ONE of Australia's biggest egg producers has misled consumers, trying to pass off product as free range when their hens were housed in crowded barns, the Federal Court has found.
The court has slapped Pirovic Enterprises with a $300,000 fine and ordered the company to contribute to the legal costs of the Australian Competition and Consumer Commission.
The decision is the first time a court has given guidance about what constitutes a free range claim.
The consumer watchdog had accused Pirovic of falsely labelling eggs as free range and claimed that their chickens were free to roam.
The company used egg cartons which included the words 'free range' and images of hens on open pasture.
But the Court found that the eggs supplied by Pirovic were produced by hens, most of which did not move about on an open range on most days and were instead housed in crowded barns.
"This decision provides very clear guidance that any free range egg claim must be backed by farming conditions and practices implemented by suppliers under which hens actually move about on an open range each day," ACCC chairman Rod Sims said.
Mr Sims said credence claims such as 'free range' were "powerful tools for businesses to distinguish their products"
"However, if they are false or misleading, they serve to mislead consumers, who may pay a premium to purchase such products."
The ACCC and Pirovic had agreed on joint submissions and proposed orders to be put to the Court for consideration, an ACCC spokeswoman said.
The court proceedings form part of an ongoing ACCC investigation into the egg industry. In April last year, the ACCC issued substantiation notices to several egg processors, demanding they prove their free range claims.
The ACCC has several criteria to test if eggs are free range, including what time of day and how frequently barns are opened, whether the chickens have been trained to remain indoors and whether the size of the outdoor area is adequate and has shade, food and water available.
Pirovic managing director Franko Pirovic said the adverse findings related to packaging and farming conditions that were phased out completely by January this year.

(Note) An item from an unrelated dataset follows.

With scalar-relativistic r2SCAN, we obtain for an isolated pair of neutral Ar and Ag atoms (lowest electronic state found, classical scattering by the repulsive part of the potential, by centre-of-mass energy) (remark: not checked against measurements) a momentum transfer cross-section σmt at a collision energy of 100 eV of 4.03 Å², a momentum transfer cross-section σmt at a collision energy of 300 eV of 2.45 Å², a momentum transfer cross-section σmt at a collision energy of 1000 eV of 1.32 Å² and a momentum transfer cross-section σmt at a collision energy of 3000 eV of 0.647 Å². Calculations on the N-H pair (N_{O}–Hᵢ) in bixbyite indium oxide (space group Ia-3, No. 206) (q = 0, point group C1) with HSE06 at r2SCAN's lattice yield a H···A distance (A = nearest acceptor faced by the defect H, here O) of 2.001 Å and a length of the defect's N-H bond of 1.024 Å. With PBE0-D3(BJ), we obtain for the gas-phase reaction Al(C2H5)2(CH3) → AlH(C2H5)(CH3) + C2H4 (remark: the same calculation in ωB97M-V missed its lab check on main-group barriers; the saddle lies below the separated products) an activation enthalpy of an individual reaction step at 298 K of 120.2 kJ mol⁻¹ and a ΔS‡(298 K, 1 bar), single step of -22 J/(mol K). With harmonic transition-state theory on RPBE//rev-vdW-DF2, we obtain for the reaction Si2H6* → 2 SiH3* on Si-terminated CoSi2(111) precovered with 3.6 CO per nm² (1.12 nm² cell) (remark: the reactant is unbound in this method, so this means little) a log10 of the forward rate constant in s⁻¹ at 200 °C of -4.5, a log10 of the forward rate constant in s⁻¹ at 300 °C of -1.7 and a log10 of the forward rate constant in s⁻¹ at 400 °C of 0.2. With B2GP-PLYP-D3(BJ)//ωB97X-D3(BJ), we obtain for electron-impact polar dissociation of Ag(C₂H₄) gas to Ag⁻ + C₂H₄⁺ (remark: not checked against measurements) a 0 K thermochemical threshold energy of 9.25 eV. Calculations on N on O's site in amorphous In-Ga-Zn oxide (In:Ga:Zn = 2:2:1) (at an O site originally bonded to Ga at 1.85 Å, Ga at 1.86 Å, In at 2.25 Å, Fermi level at the conduction band minimum, against ½N2 and ½O2) with DD-PBE0 (remark: a learned potential made the glass; not checked against measurements, and a related check on crystals missed; a single hole may be bound too weakly; one site in one model) yield an energy required to form the defect in charge state 0 of 4.65 eV. Calculations on a substitutional Ag impurity at the Al site in α-alumina (most stable configuration of each charge state) with DD-r2SCAN (remark: the supercell may bias an open shell's anisotropy; not checked against measurements) yield a minimum principal component of the elastic dipole tensor for q = 0 (positive = expansive) of 13.8 eV, an intermediate eigenvalue of the elastic dipole tensor in charge state 0 (positive for lattice expansion) of 15.9 eV and an elastic dipole tensor, max. principal value (q = 0, > 0 for expansion) of 15.9 eV. Calculations on substitutional N on the O site in amorphous In-Ga-O (In:Ga = 2:1) (original O-site coordination: 1 Ga + 2 In at 1.83, 2.03 and 2.11 Å, respectively) with hybrid DFT (HSE06) (remark: a learned potential made the glass; not checked against measurements, and a related check on crystals missed; a single hole may be bound too weakly; one site in one model) yield an effective Hubbard correlation energy U of the defect of 0.09 eV. Calculations on the reaction [C4H7O]* + Hf(NEtMe)4 → NEtMe* + [C4H7O]Hf(NEtMe)3* (Hf(NEtMe)4 = tetrakis(ethylmethylamido)hafnium) at a full inhibitor layer of butanal (bound by butanal → C4H7O* + ½ H2; 3.8 per nm²), less one molecule per cell, on Ru(0001) (clean surface) (10 Pa gas pressure, 1.57 nm² cell) with transition-state theory on r2SCAN+rVV10 (remark: not checked against measurements; with estimated vibrations) yield a log10 of the prefactor of the reaction from the adsorbed state in s⁻¹ at 250 °C of 9.7 and a log k (base 10, k in s⁻¹) for the surface reaction from the adsorbed state at 250 °C of 1.1. With harmonic transition-state theory on r2SCAN+rVV10//rev-vdW-DF2, we obtain for the reaction MoO(PhMe)* → Mo(PhMe)* + O* on Mo(110) (remark: the same calculation in rev-vdW-DF2 missed its lab check on barriers; the saddle has no imaginary mode on a rigid slab) a log10 of the forward rate constant in s⁻¹ at 200 °C of 3.9, a log10 of the forward rate constant in s⁻¹ at 300 °C of 5.5, a log10 of the forward rate constant in s⁻¹ at 400 °C of 6.6 and a lg(k_rev/s⁻¹) at 300 °C, site-normalised, unit coverages of 4.3. Calculations on a Ga atom (bonded to 4 O at 1.82 to 1.85 Å) in InGaZnO₄ with an amorphous structure (undefected host, quenched structure no. 2) with LAK on r2SCAN geometries (remark: such values missed their lab check; a learned potential made the glass; the sign means little, as η is near 1) yield a quadrupole interaction constant C_Q of the ⁷¹Ga nucleus of 11.3 MHz. With r2SCAN+rVV10, we obtain for polar orthorhombic (Pca21) HfO2 with Ba on 3.12% of the cation sites and compensating vacancies on 1.56% of the O sites (stress-free, one quasi-random Hf31BaO63 cell) a mean net Bader charge of Ba of 1.52 e, a mean net Bader charge of Hf of 2.73 e and a mean net Bader charge of O of -1.36 e. Calculations on the reaction Si-O + NH3 → Si-NH2 + H-O of one molecule with one Si-O bond in x = 1.75 composition of a-SiOₓ modeled by Si₄₀O₇₀ (one bond chosen for product stability, 1.63 Å long, coordination 4 O at the attacked Si and 2 Si at the leaving O, angle at that O 139°) with transition-state theory on r2SCAN+rVV10 (remark: not checked against measurements; the glass is a bond-switching model; no tunnelling or back reaction) yield a log10 of the frequency factor in s⁻¹ at 900 °C, zero-point term included of 10.9. Calculations on layered hexagonal GaN, held flat (in-plane lattice fixed to that of wurtzite (0001) at +2% biaxial strain) with DFT-LDA (remark: not checked against measurements) yield a lattice parameter a of 3.216 Å and a c lattice parameter of 4.828 Å. With scalar-relativistic r2SCAN, we obtain for an isolated Cl⁰–Sc⁰ atom pair (most stable electronic state found) an E(next) − E(lowest) for the electron configurations found at R = 2 Å of 0.17 eV. Calculations on cubic niobium (Nb) (space group Im-3m, No. 229) (stretched along [110], otherwise unconstrained) with DFT (r2SCAN) (remark: the structure may change to another form before the highest stress) yield a lateral strain ε_lat normal to the plane containing the load axis and [001] at 3.1% longitudinal tensile strain of -3.2 %, a lateral strain ε_lat normal to the plane containing the load axis and [001] at 3.8% longitudinal tensile strain of -3.6 %, a lateral strain ε_lat normal to the plane containing the load axis and [001] at 5% longitudinal tensile strain of -4.2 %, a lateral strain ε_lat normal to the plane containing the load axis and [001] at 7.5% longitudinal tensile strain of -5.0 %, a lateral strain ε_lat normal to the plane containing the load axis and [001] at 10% longitudinal tensile strain of -5.6 % and a lateral strain ε_lat normal to the plane containing the load axis and [001] at 12.5% longitudinal tensile strain of -6.1 %. With ωB97X-D3(BJ), we obtain for gaseous SnH2F⁻ (singlet, anion of: fluorodihydridotin) a Hirshfeld charge of the tin atom of -0.17 e, a Hirshfeld (stockholder) charge of each H atom of -0.20 e and a Hirshfeld charge of the fluorine atom of -0.43 e. Calculations on a C atom (bonded to 2 H, O and C) of intact adsorbed EtOH on bare Cu(100) slab (0.99 nm⁻² coverage) with RPBE ΔSCF on r2SCAN+rVV10 geometries (remark: not checked against measurements) yield a core-level C 1s binding-energy shift (relative to C bonded to 2 H, O and C in gaseous EtOH, after adding the adsorbate-free surface's work function) of -1.31 eV. With PBEsol on r2SCAN+rVV10 geometries, we obtain for the 180° domain wall on (10-10) in wurtzite Al0.926Zn0.037Hf0.037N (the zigzag inversion boundary IDB*, one random arrangement of 216 sites) (remark: not checked against measurements) a domain wall energy density of 228 mJ/m² and an average activation energy per unit wall area for moving a flat domain wall by one step of 446 mJ/m². Calculations on the Al-O pair (Al_{Ga}–Oᵢ) in beta-gallium oxide (most stable configuration of each charge state) with hybrid DFT (HSE06) (remark: the supercell may bias an open shell's anisotropy; not checked against measurements) yield a strain derivative of the defect formation energy, dE_f/dε, for biaxial tension in the (001) plane, q = +1, EF at the VBM of -91 meV/% and a ∂E_form/∂ε for [100] uniaxial loading with free lateral relaxation, tensile strain positive, charge +1, Fermi energy at the VBM of -2 meV/%. With transition-state theory on optB88-vdW//r2SCAN+rVV10, we obtain for bis(ethylcyclopentadienyl)ruthenium adsorbed on a full inhibitor layer of 1,3-dimethylimidazol-2-ylidene (bound by IMe + H* → C5H9N2*; 0.7 per nm²) on amorphous SiO₂ surface with an OH density of 4.1 nm⁻² (1.45 nm² supercell) (remark: not checked against measurements; one patch of a glass that a learned potential made; the slab has a lower form; with estimated vibrations) an Arrhenius activation energy of molecular desorption at 250 °C of 1.20 eV, a log10(k_des/s⁻¹) for molecular desorption at 150 °C of 3.9, a log10(k_des/s⁻¹) for molecular desorption at 250 °C of 6.7 and a log10(k_des/s⁻¹) for molecular desorption at 350 °C of 8.5. With PBEsol + Boltzmann transport, we obtain for α-molybdenum disilicide (remark: the same calculation in r2SCAN missed its lab check) a ρa(295 K), phonon-limited of 17.6 μΩ cm, an electrical resistivity due to phonon scattering at 295 K, current along c of 12.1 μΩ cm and a direction-averaged phonon-limited resistivity at 295 K of 15.3 μΩ cm. Calculations on interstitial O in a stack with an a-ZrO₂ dielectric and Pt(111) top and bottom electrodes (at interface 1, 1.1 Å away from the last atomic plane of the electrode, 9.9×10¹³ cm⁻²) with DFT (r2SCAN) (remark: one site in one model; not checked against measurements) yield a formation energy with EF at the electrode Fermi level, relative to O₂ molecules of -1.52 eV. Calculations on a W atom (in C5O5W; bonded to 5 C, and to Al and Ni of the surface) of reacted W(CO)6 (split into C5O5W (on Al and Ni) and CO (on Ni)) on clean (110) surface of NiAl (1.08 nm⁻² coverage) with r2SCAN+rVV10 (remark: other products may be lower) yield a shortest W–C bond of 1.99 Å, a max. W-C bond distance of 2.07 Å, an adsorbate–surface W–Al bond length of 2.83 Å, an adsorbate–surface W–Ni bond length of 2.87 Å and a vertical distance above the highest heavy atom of the adsorbate-free surface of 2.3 Å. With DFT-LDA, we obtain for wurtzite AlN alloyed with Mg and W at 12.5% and 4.17% of the cation sites, respectively (stress-free, Al₄₀Mg₆W₂N₄₈ SQS supercell, one configuration) (remark: the same calculation in r2SCAN+rVV10 missed its lab check) an ion-clamped dielectric constant perpendicular to c of 4.86 and an optical dielectric constant along the c-axis of 5.32. With r2SCAN with HSE06 band edges, we obtain for a substitutional S impurity at the O site in B-tantalum pentoxide (space group C2/c, No. 15) (2-fold Ta-coordinated 4e site, d_avg = 1.91 Å, each μ fixed at its elemental-phase value) (remark: not checked against measurements) a formation energy with the Fermi level at midgap of 4.13 eV and a q minimizing the formation energy E_f(q) at EF = Eg/2 above the VBM of 0.00 e. With PBE0-D3(BJ)//ωB97X-D3(BJ), we obtain for the gas-phase reaction CH3C(O)OH + Si(OCH3)(OSiH3)3 → CH3OH + Si(OSiH3)3(OC(O)(CH3)) (second reactant: a molecular model of a methoxy group; surface modeled: silica) (remark: not checked against measurements) a ΔrH(298 K) of 5.3 kJ mol⁻¹. Calculations on the gas-phase dissociative ionization e⁻ + ScH(OMe)2 → Sc(OMe)2⁺ + H + 2 e⁻ with B2GP-PLYP-D3(BJ)//ωB97X-D3(BJ) (remark: not checked against measurements) yield a 0 K thermochemical threshold energy of 8.70 eV. With rev-vdW-DF2//r2SCAN+rVV10, we obtain for the reaction YH* + F* + SiH4(g) → YH2* + SiH3F(g) at a top Y atom (originally bonded to 8 F) on (010) facet of YF₃ (1.66 nm² surface cell) (remark: not checked against measurements) a reaction energy of ligand uptake of 1.12 eV. With r2SCAN+rVV10, we obtain for tricarbonyl(trimethylenemethane)ruthenium adsorbed on a full inhibitor layer of HCOOH (bound by HCOOH → CHO2* + ½ H2; 5.6 per nm²) on bare TiN(100) slab (1.78 nm² supercell) (remark: not checked against measurements) an adsorption energy for molecular (undissociated) adsorption, negative if favorable of -0.57 eV. With PBEsol on HSE06 geometries, we obtain for La on Hf's site in HfZrO4 (space group Pc) (polar orthorhombic phase, Hf and Zr in alternate (001) planes, charge +1, spin 1, about C1 symmetry) (remark: a lower, rearranged state exists; the defect's images may have set the spin's place) a spin population summed over all Hf atoms of -0.03 electrons, a spin population summed over all La atoms of 0.05 electrons, a spin population summed over all O atoms of 2.00 electrons and a spin population summed over all Zr atoms of -0.01 electrons. Calculations on germanium dangling bond with two Ge neighbors and one O neighbor, near the interface between Ge(001) and Al₂O₃ (0.3 Å into the Ge from interface 2, the lower (001) face of Ge against Al2O3, total charge 0, reaction: Ge• + HF → Ge-F + H) with r2SCAN+rVV10 (remark: one path at one site in one model; the released atom ends up bonded, not free; a doubtful saddle; no saddle lies above both ends; not checked against measurements) yield a reverse reaction barrier of 0.23 eV.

"Pirovic voluntarily committed to an upgrade of its free range sheds by significantly increasing the number and size of the openings which allow the hens to access the outdoor ranging areas," he said.
"Pirovic also voluntarily made other changes to its free range farming practices, including increasing the size of some of its outdoor ranging areas. Those changes were implemented on a rolling basis throughout 2013 and completed by January 2014."
He said the case highlighted the need for a "mandatory and uniform standard for free range egg production to provide certainty for consumers and egg producers".